**DESCRIPTION OF THE TASK:**
The answer must be every entry, retyped without a single difference.

--- WORKING DATA ---

Computed values

Stillinger-Weber (force field) gives CdZnSSe (space group P3m1) a C<sub>44</sub> of 33.81 GPa, a Poisson's ratio (Voigt–Reuss–Hill average) of 0.282, a polycrystalline longitudinal elastic wave velocity v<sub>l</sub> of 4.771 km/s, a transverse acoustic velocity v<sub>T</sub> in polycrystalline form of 2.628 km/s and a θ<sub>D</sub> from the mean sound velocity of 304.0 K.
MACE-MPA-0 (machine-learned potential) predicts that Ba2PbMoO6 (space group P4/mmm) has a C<sub>44</sub> of 45.98 GPa.
MACE-MPA-0 (machine-learned potential) predicts that Hf3Ru3BiAs2 (space group P3) has a C<sub>44</sub> of 65.52 GPa, a Poisson's ratio (Voigt–Reuss–Hill average) of 0.344, a polycrystalline longitudinal elastic wave velocity v<sub>l</sub> of 4.491 km/s, a transverse acoustic velocity v<sub>T</sub> in polycrystalline form of 2.188 km/s and a θ<sub>D</sub> from the mean sound velocity of 281.4 K.
PET-MAD-S 1.6 (machine-learned potential) gives CTa<sub>2</sub> (space group P-3m1) (in the unit cell of CV<sub>2</sub>) a C<sub>44</sub> of 230.4 GPa, a Poisson's ratio (Voigt–Reuss–Hill average) of 0.329, a polycrystalline longitudinal elastic wave velocity v<sub>l</sub> of 7.219 km/s, a transverse acoustic velocity v<sub>T</sub> in polycrystalline form of 3.643 km/s and a θ<sub>D</sub> from the mean sound velocity of 551.0 K.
Ru2CuAl3 in P4/mmm by r2SCAN => D(E) averaged from about 0.2 eV below to about 0.2 eV above EF 0.300 states/eV per atom
Mn₃Si in Pm3̄n, cubic, using the Mo₃Si cell parameters by PBEsol+SOC => D(E) averaged from about 0.2 eV below to about 0.2 eV above EF 1.915 states/eV per atom, maximum local spin moment 2.538 μ_B, maximum on-site orbital magnetic moment (absolute value) 0.005 μ_B [experimental value: unstrained Mn3Si (Fm-3m): ordered moment = 1.72 μB (single crystal, for Mn, single-crystal neutron diffraction)]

---

**RESPONSE:**
Computed values

Stillinger-Weber (force field) gives CdZnSSe (space group P3m1) a C<sub>44</sub> of 33.81 GPa, a Poisson's ratio (Voigt–Reuss–Hill average) of 0.282, a polycrystalline longitudinal elastic wave velocity v<sub>l</sub> of 4.771 km/s, a transverse acoustic velocity v<sub>T</sub> in polycrystalline form of 2.628 km/s and a θ<sub>D</sub> from the mean sound velocity of 304.0 K.
MACE-MPA-0 (machine-learned potential) predicts that Ba2PbMoO6 (space group P4/mmm) has a C<sub>44</sub> of 45.98 GPa.
MACE-MPA-0 (machine-learned potential) predicts that Hf3Ru3BiAs2 (space group P3) has a C<sub>44</sub> of 65.52 GPa, a Poisson's ratio (Voigt–Reuss–Hill average) of 0.344, a polycrystalline longitudinal elastic wave velocity v<sub>l</sub> of 4.491 km/s, a transverse acoustic velocity v<sub>T</sub> in polycrystalline form of 2.188 km/s and a θ<sub>D</sub> from the mean sound velocity of 281.4 K.
PET-MAD-S 1.6 (machine-learned potential) gives CTa<sub>2</sub> (space group P-3m1) (in the unit cell of CV<sub>2</sub>) a C<sub>44</sub> of 230.4 GPa, a Poisson's ratio (Voigt–Reuss–Hill average) of 0.329, a polycrystalline longitudinal elastic wave velocity v<sub>l</sub> of 7.219 km/s, a transverse acoustic velocity v<sub>T</sub> in polycrystalline form of 3.643 km/s and a θ<sub>D</sub> from the mean sound velocity of 551.0 K.
Ru2CuAl3 in P4/mmm by r2SCAN => D(E) averaged from about 0.2 eV below to about 0.2 eV above EF 0.300 states/eV per atom
Mn₃Si in Pm3̄n, cubic, using the Mo₃Si cell parameters by PBEsol+SOC => D(E) averaged from about 0.2 eV below to about 0.2 eV above EF 1.915 states/eV per atom, maximum local spin moment 2.538 μ_B, maximum on-site orbital magnetic moment (absolute value) 0.005 μ_B [experimental value: unstrained Mn3Si (Fm-3m): ordered moment = 1.72 μB (single crystal, for Mn, single-crystal neutron diffraction)]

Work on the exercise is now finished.